WORK INSTRUCTION => Starting at the line that contains "in (001), no" and ending at the line that contains "MgTe (phase not", the lines below are to be given again exactly, with nothing added.

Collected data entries
Within rev-vdW-DF2, the reaction Mo(CH3NCH2)(N(CH3)2)* → Mo(N(CH3)2)* + CH3NCH2* on Mo(110) is found to have a Mo–N distance in the transition state, breaking bond of 2.92 Å, a rigid-slab imaginary frequency at the first-order saddle point, given as a positive number of 114 cm⁻¹, a net charge on the adsorbate at the saddle point (Bader partitioning) of -1.03 e and an E_ZPE(TS) − E_ZPE(IS) of -0.02 eV.
Within rev-vdW-DF2, the formation of Mo(C6H6)* and NH2* from Mo(C6H6)(NH2)* on the Mo/N-terminated (001) facet of β-phase Mo2N is found to have a Mo–N distance in the transition state, breaking bond of 2.72 Å, a rigid-slab imaginary frequency at the first-order saddle point, given as a positive number of 130 cm⁻¹, a net charge on the adsorbate at the saddle point (Bader partitioning) of -0.43 e and an E_ZPE(TS) − E_ZPE(IS) of -0.03 eV.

Computed values

Calculations on PaLaBa2O6 (Fm-3m, #225) with HSE06 yield a calculated VBM–CBM gap of 5.0 eV.
Calculations on LuBiCl6 (R-3) with HSE06 yield a calculated VBM–CBM gap of 4.6 eV.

{"compound": "MnTaSe₃", "space_group": "P2₁/m, no. 11", "system": "at 1 GPa", "method": "rVV10", "a-axis lattice constant [Å]": 6.918, "unit-cell edge length b [Å]": 3.442, "unit-cell parameter c [Å]": 9.278, "volumetric mass density [g cm⁻³]": 7.553, "average nearest-neighbour interatomic distance [Å]": 2.532, "shortest bond length from Mn to its first coordination sphere [Å]": 2.458}
{"compound": "CrFCl₂", "space_group": "Immm, no. 71", "method": "RPA@r2SCAN", "remark": "doubtful: it includes the strain energy of another functional's geometry", "formation energy from the elements [eV/atom]": -1.87}
{"compound": "SrGaTaS₅", "space_group": "C2/c, no. 15", "method": "vdW-DF-cx", "mean atomic volume [A^3/atom]": 22.9}
{"compound": "AsOFCl₂", "space_group": "P2₁/c, no. 14", "system": "at the lattice parameters of POFCl₂", "method": "HSE06+D3(BJ)", "calculated band gap [eV]": 4.79}
{"compound": "Mg₂TiS₄", "space_group": "P3̄m1, no. 164", "method": "DD-RSH-CAM", "calculated band gap [eV]": 2.91}
{"compound": "MgGa₂GeN₄", "space_group": "Pmm2, no. 25", "method": "DFT-LDA", "mean atomic volume [A^3/atom]": 11.5}
{"compound": "1T-titanium disulfide", "space_group": "P3̄m1, no. 164", "system": "-1% [0001] uniaxial strain", "method": "r2SCAN+D3(BJ)", "energy relative to the unstrained structure [meV per atom]": 0.489, "uniaxial tensile stress (negative in compression) [GPa]": -0.478}
{"compound": "Sc₅CoGa₄", "space_group": "P4/mmm, no. 123", "system": "-3% biaxial strain in (001), no Poisson relaxation", "method": "GGA-PBEsol", "average nearest-neighbour interatomic distance [Å]": 2.761, "shortest bond length from Ga to its first coordination sphere [Å]": 2.808, "longest Ga–neighbour distance in the first coordination sphere [Å]": 3.531}
{"compound": "ordered AuI₂Br₀.₅Cl₀.₅", "space_group": "Pm, no. 6", "method": "PBEsol+D3", "formation energy from the elements [eV/atom]": -0.30}
{"compound": "Mn₃FeAl₄", "space_group": "P4/mmm, no. 123", "system": "-4.5% [001] uniaxial strain", "method": "DFT-LDA", "calculated band gap [eV]": 0.00}
{"compound": "ordered Cd₀.₅Hg₀.₅S₀.₂₅Te₀.₇₅", "space_group": "P3m1, no. 156", "method": "r²SCAN", "a-axis lattice constant [Å]": 4.532, "unit-cell parameter c [Å]": 14.81, "volumetric mass density [g cm⁻³]": 6.560, "average nearest-neighbour interatomic distance [Å]": 2.732, "shortest bond length from Hg to its first coordination sphere [Å]": 2.696, "longest Hg–neighbour distance in the first coordination sphere [Å]": 2.851}
{"compound": "SnGeO₃", "space_group": "P3̄1m, no. 162", "method": "r²SCAN", "conduction-band effective mass [m₀]": 0.50}
{"compound": "HfS3", "space_group": "P21/m", "system": "-1.5% uniaxial strain along [100]", "method": "SCAN0", "calculated minimum direct band gap [eV]": 2.935, "measured": "HfS3 (monoclinic ZrSe3-type, P21/m): smallest direct gap = 2.3 eV (nanostructure, UV-vis-NIR absorption)"}
{"compound": "SnMoTe₄", "space_group": "Cm, no. 8", "method": "vdW-DF-cx", "remark": "doubtful: it includes the strain energy of another functional's geometry", "formation energy from the elements [eV/atom]": -0.02}
{"compound": "magnesium telluride", "space_group": "P4₂/mnm, no. 136", "system": "-1% [100] uniaxial strain", "method": "HSE", "calculated band gap [eV]": 3.28, "measured": "unstrained MgTe (phase not stated): band gap = 3.49 eV"}
{"compound": "rhombohedral KNbO3", "space_group": "R3m", "system": "-1.5% biaxial strain in the (11-20) plane", "method": "HSE", "calculated band gap [eV]": 3.60}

Calculations on tetragonal Ag<sub>5</sub>Au<sub>4</sub> (I4/mmm) with EAM (force field) yield a frequency of the lowest Γ-point optical mode (negative values denote imaginary frequencies) of 70.88 1/cm.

ANSWER SECTION =>
{"compound": "Sc₅CoGa₄", "space_group": "P4/mmm, no. 123", "system": "-3% biaxial strain in (001), no Poisson relaxation", "method": "GGA-PBEsol", "average nearest-neighbour interatomic distance [Å]": 2.761, "shortest bond length from Ga to its first coordination sphere [Å]": 2.808, "longest Ga–neighbour distance in the first coordination sphere [Å]": 3.531}
{"compound": "ordered AuI₂Br₀.₅Cl₀.₅", "space_group": "Pm, no. 6", "method": "PBEsol+D3", "formation energy from the elements [eV/atom]": -0.30}
{"compound": "Mn₃FeAl₄", "space_group": "P4/mmm, no. 123", "system": "-4.5% [001] uniaxial strain", "method": "DFT-LDA", "calculated band gap [eV]": 0.00}
{"compound": "ordered Cd₀.₅Hg₀.₅S₀.₂₅Te₀.₇₅", "space_group": "P3m1, no. 156", "method": "r²SCAN", "a-axis lattice constant [Å]": 4.532, "unit-cell parameter c [Å]": 14.81, "volumetric mass density [g cm⁻³]": 6.560, "average nearest-neighbour interatomic distance [Å]": 2.732, "shortest bond length from Hg to its first coordination sphere [Å]": 2.696, "longest Hg–neighbour distance in the first coordination sphere [Å]": 2.851}
{"compound": "SnGeO₃", "space_group": "P3̄1m, no. 162", "method": "r²SCAN", "conduction-band effective mass [m₀]": 0.50}
{"compound": "HfS3", "space_group": "P21/m", "system": "-1.5% uniaxial strain along [100]", "method": "SCAN0", "calculated minimum direct band gap [eV]": 2.935, "measured": "HfS3 (monoclinic ZrSe3-type, P21/m): smallest direct gap = 2.3 eV (nanostructure, UV-vis-NIR absorption)"}
{"compound": "SnMoTe₄", "space_group": "Cm, no. 8", "method": "vdW-DF-cx", "remark": "doubtful: it includes the strain energy of another functional's geometry", "formation energy from the elements [eV/atom]": -0.02}
{"compound": "magnesium telluride", "space_group": "P4₂/mnm, no. 136", "system": "-1% [100] uniaxial strain", "method": "HSE", "calculated band gap [eV]": 3.28, "measured": "unstrained MgTe (phase not stated): band gap = 3.49 eV"}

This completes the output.